TASK TO CARRY OUT:
Tell how many lines in the data hold "size", giving that figure alone.

------------------------------------

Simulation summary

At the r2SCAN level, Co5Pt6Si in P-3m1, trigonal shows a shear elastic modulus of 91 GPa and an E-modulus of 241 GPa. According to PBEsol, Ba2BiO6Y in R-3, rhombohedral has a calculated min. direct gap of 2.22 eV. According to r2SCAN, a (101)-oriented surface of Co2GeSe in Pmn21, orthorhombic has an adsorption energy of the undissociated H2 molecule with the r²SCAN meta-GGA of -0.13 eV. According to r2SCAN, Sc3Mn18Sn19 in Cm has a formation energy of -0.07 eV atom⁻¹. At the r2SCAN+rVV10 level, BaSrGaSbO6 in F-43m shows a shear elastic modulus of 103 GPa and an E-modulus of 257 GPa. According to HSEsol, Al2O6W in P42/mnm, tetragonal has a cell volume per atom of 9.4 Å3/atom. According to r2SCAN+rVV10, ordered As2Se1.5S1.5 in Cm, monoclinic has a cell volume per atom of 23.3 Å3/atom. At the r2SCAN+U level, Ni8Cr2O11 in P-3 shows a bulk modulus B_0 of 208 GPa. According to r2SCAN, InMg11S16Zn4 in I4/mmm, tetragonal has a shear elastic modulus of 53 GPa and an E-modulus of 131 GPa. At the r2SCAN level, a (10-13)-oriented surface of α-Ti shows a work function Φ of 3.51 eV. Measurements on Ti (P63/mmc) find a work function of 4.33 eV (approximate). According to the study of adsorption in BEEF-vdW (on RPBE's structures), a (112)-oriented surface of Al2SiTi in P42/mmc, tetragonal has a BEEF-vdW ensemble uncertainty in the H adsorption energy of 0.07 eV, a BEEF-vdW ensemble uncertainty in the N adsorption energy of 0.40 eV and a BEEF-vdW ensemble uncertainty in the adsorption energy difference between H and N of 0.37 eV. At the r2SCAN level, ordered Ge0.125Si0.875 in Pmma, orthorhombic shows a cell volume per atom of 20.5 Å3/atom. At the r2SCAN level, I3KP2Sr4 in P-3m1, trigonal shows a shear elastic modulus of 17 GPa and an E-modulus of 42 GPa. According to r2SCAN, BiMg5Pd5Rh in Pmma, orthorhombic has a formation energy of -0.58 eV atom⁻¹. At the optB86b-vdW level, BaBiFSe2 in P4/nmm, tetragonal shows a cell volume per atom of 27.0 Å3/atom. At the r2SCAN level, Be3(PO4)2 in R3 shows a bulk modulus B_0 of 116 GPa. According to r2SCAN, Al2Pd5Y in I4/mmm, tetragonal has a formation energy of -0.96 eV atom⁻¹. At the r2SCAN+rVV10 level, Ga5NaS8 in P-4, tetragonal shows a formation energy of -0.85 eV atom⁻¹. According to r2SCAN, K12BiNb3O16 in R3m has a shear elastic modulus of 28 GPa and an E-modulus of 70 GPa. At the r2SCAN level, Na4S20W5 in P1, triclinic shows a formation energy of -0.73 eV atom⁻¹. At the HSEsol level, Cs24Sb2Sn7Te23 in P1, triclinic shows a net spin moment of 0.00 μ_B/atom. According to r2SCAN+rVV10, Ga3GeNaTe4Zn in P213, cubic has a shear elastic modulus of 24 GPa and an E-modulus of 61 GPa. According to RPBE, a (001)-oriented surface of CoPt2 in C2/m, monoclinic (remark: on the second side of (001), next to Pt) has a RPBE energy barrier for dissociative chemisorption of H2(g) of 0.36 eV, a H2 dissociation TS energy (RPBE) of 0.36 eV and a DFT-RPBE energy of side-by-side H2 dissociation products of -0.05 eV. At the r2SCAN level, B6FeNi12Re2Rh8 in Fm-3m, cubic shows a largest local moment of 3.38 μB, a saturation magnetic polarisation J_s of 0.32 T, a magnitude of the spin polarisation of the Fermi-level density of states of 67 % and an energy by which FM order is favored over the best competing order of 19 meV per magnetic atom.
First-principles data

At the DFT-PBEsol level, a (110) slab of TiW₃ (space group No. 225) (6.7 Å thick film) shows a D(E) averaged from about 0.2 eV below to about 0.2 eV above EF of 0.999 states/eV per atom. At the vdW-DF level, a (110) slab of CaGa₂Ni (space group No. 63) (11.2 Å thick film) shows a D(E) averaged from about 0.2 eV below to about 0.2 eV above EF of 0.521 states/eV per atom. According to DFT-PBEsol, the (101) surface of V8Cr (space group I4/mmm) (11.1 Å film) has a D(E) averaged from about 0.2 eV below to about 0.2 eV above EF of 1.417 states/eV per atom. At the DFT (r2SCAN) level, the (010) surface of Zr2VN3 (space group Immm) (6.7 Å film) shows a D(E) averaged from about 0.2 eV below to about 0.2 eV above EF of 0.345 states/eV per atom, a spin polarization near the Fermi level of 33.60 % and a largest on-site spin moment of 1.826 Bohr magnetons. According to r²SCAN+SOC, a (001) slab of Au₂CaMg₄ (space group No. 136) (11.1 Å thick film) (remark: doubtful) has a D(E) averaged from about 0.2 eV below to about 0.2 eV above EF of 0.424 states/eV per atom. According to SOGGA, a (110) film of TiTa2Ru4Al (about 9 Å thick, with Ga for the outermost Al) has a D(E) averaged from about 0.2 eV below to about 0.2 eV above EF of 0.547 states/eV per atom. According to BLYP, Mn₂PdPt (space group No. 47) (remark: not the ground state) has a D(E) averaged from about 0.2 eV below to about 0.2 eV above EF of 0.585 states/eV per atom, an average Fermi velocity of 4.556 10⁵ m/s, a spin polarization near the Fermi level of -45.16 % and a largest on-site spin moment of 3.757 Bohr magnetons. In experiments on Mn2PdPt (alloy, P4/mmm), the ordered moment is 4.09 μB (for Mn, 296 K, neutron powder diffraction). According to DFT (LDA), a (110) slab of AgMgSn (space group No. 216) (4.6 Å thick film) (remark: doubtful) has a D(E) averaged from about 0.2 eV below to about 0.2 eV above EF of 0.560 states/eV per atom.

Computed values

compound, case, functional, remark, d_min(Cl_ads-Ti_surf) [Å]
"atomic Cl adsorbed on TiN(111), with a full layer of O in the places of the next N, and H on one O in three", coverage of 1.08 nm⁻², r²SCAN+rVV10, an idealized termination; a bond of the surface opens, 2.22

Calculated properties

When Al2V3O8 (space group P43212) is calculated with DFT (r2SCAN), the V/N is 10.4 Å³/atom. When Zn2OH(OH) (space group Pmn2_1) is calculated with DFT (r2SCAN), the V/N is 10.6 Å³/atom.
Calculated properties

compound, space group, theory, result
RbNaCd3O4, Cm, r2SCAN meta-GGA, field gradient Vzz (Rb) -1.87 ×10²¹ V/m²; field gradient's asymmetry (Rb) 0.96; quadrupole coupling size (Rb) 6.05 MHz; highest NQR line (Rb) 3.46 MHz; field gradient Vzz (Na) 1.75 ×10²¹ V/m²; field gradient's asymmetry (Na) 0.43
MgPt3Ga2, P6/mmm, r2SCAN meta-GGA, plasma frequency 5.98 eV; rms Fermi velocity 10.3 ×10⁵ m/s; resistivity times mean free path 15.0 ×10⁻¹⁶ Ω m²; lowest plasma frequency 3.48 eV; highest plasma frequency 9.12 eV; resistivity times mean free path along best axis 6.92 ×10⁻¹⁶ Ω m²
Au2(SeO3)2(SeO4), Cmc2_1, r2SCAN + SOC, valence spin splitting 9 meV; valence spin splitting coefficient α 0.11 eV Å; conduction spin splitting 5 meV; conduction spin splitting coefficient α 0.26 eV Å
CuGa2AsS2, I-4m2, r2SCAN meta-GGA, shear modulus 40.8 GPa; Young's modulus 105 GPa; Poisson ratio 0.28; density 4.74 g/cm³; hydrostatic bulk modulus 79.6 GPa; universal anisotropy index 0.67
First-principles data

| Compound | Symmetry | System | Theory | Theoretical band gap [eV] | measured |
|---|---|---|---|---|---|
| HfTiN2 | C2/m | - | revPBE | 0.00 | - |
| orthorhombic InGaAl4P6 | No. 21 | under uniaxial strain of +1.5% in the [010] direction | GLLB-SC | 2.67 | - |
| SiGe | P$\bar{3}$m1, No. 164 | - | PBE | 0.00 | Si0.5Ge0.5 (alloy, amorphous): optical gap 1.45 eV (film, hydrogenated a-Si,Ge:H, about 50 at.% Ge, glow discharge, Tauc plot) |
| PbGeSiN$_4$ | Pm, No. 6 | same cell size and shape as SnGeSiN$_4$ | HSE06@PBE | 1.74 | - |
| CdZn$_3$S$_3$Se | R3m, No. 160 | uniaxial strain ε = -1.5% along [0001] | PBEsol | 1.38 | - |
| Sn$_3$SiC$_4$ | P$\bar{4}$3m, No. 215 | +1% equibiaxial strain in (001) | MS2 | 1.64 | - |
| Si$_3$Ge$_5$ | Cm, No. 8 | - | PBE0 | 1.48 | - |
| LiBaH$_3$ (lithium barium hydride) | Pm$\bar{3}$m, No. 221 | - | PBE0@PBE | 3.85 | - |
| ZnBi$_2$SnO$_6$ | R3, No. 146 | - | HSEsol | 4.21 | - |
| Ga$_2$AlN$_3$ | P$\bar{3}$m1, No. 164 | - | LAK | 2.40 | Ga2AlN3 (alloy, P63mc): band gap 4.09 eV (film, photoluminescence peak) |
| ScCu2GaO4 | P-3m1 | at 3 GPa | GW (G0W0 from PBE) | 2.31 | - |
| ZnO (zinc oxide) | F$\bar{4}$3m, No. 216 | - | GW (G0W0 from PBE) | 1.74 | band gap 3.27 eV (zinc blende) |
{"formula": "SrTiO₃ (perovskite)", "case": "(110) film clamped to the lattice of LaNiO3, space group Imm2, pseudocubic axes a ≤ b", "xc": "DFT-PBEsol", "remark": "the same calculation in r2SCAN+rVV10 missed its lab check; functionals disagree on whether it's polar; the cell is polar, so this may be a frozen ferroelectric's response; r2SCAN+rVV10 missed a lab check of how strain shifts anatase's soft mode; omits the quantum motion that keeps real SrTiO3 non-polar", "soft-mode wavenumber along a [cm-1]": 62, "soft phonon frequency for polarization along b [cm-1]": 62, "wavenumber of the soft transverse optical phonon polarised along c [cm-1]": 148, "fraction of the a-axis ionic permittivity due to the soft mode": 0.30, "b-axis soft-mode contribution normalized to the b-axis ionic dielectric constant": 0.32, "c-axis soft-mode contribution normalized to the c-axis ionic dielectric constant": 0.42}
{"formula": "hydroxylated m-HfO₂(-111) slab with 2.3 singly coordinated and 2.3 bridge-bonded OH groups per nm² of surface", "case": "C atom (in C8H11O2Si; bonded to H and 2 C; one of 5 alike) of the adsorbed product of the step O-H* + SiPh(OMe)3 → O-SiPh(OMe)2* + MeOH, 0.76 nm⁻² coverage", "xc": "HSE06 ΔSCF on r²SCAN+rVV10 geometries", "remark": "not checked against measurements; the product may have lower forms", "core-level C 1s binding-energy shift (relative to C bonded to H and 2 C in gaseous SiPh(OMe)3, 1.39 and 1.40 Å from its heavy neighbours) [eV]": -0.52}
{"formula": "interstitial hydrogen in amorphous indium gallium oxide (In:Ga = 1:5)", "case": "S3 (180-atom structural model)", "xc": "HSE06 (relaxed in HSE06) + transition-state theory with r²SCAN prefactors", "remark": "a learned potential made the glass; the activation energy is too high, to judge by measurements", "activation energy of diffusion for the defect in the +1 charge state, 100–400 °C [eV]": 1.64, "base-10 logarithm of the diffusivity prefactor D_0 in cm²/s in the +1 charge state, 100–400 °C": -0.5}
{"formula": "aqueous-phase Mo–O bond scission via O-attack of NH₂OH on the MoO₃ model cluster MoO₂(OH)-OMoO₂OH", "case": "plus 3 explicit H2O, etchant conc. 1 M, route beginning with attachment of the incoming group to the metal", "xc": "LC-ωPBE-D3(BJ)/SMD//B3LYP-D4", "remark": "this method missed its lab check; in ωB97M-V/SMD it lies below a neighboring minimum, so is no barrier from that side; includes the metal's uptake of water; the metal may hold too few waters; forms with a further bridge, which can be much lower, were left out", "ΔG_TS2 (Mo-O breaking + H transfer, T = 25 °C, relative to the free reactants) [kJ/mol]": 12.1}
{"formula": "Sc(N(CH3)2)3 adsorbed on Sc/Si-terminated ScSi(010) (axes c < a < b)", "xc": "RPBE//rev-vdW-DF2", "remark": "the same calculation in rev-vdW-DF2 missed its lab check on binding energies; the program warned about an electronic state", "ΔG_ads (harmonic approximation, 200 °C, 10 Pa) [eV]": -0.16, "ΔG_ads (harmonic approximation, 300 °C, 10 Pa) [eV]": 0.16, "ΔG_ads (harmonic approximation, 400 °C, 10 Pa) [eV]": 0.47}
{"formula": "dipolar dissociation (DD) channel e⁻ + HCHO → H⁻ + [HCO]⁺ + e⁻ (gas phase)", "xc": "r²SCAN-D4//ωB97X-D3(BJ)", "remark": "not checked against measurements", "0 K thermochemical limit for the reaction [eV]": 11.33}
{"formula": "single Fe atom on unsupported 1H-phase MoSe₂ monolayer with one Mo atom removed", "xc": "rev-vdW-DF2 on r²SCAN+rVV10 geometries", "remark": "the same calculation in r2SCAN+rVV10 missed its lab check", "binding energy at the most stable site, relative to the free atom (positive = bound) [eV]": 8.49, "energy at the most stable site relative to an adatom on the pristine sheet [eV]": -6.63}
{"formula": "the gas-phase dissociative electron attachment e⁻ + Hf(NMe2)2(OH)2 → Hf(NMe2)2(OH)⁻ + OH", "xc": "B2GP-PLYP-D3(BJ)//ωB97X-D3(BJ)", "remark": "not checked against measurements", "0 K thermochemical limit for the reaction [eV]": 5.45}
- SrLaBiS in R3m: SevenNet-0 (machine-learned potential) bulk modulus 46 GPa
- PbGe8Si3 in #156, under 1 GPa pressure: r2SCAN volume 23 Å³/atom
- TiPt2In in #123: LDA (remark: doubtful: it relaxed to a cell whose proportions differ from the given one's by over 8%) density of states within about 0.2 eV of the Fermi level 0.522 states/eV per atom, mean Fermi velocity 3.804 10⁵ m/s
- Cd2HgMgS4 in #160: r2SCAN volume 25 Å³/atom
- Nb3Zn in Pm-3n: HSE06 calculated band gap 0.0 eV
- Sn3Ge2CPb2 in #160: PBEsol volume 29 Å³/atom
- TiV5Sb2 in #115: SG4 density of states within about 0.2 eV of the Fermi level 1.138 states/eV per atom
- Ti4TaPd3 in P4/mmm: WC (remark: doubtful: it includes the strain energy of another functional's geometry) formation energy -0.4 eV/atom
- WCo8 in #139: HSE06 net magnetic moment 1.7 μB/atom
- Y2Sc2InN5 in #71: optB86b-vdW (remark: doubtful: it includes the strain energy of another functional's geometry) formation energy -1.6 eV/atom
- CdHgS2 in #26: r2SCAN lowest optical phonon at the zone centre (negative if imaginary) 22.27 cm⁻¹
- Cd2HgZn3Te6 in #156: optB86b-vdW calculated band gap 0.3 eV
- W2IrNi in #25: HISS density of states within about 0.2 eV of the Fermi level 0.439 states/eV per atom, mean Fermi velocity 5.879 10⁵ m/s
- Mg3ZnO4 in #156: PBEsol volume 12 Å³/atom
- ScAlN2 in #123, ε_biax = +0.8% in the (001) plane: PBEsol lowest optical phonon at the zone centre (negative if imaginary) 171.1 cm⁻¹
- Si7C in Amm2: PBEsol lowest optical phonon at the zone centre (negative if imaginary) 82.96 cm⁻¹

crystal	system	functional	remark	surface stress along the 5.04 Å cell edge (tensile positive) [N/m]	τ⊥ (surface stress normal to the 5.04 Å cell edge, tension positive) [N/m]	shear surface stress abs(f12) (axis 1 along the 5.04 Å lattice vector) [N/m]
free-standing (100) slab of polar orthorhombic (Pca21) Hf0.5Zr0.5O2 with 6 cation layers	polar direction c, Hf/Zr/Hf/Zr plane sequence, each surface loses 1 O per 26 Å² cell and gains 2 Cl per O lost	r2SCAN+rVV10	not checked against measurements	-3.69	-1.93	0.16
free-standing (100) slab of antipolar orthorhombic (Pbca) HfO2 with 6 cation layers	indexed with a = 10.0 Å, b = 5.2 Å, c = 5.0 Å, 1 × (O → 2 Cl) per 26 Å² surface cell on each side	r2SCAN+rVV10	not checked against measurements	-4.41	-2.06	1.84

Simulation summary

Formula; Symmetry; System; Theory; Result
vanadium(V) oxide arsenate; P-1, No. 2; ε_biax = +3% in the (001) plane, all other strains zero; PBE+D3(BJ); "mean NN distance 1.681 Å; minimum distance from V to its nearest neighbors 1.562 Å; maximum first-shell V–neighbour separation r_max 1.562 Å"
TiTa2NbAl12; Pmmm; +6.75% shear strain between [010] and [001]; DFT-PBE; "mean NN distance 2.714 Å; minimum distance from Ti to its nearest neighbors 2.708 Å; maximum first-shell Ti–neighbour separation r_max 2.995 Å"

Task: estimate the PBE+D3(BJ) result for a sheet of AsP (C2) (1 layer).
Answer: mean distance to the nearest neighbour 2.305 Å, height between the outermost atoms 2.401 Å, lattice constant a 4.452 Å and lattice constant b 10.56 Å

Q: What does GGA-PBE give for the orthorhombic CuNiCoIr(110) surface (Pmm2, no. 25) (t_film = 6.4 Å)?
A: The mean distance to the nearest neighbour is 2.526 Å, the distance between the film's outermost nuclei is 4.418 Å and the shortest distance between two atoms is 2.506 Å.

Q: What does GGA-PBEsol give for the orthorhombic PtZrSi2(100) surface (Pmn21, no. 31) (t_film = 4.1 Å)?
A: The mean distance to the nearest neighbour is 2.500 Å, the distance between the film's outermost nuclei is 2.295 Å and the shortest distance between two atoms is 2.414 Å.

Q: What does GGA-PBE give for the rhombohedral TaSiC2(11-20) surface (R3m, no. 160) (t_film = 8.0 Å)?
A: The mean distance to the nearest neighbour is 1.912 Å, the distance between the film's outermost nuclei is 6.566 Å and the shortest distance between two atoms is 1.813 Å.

------------------------------------

SOLUTION TO THIS PROBLEM:
2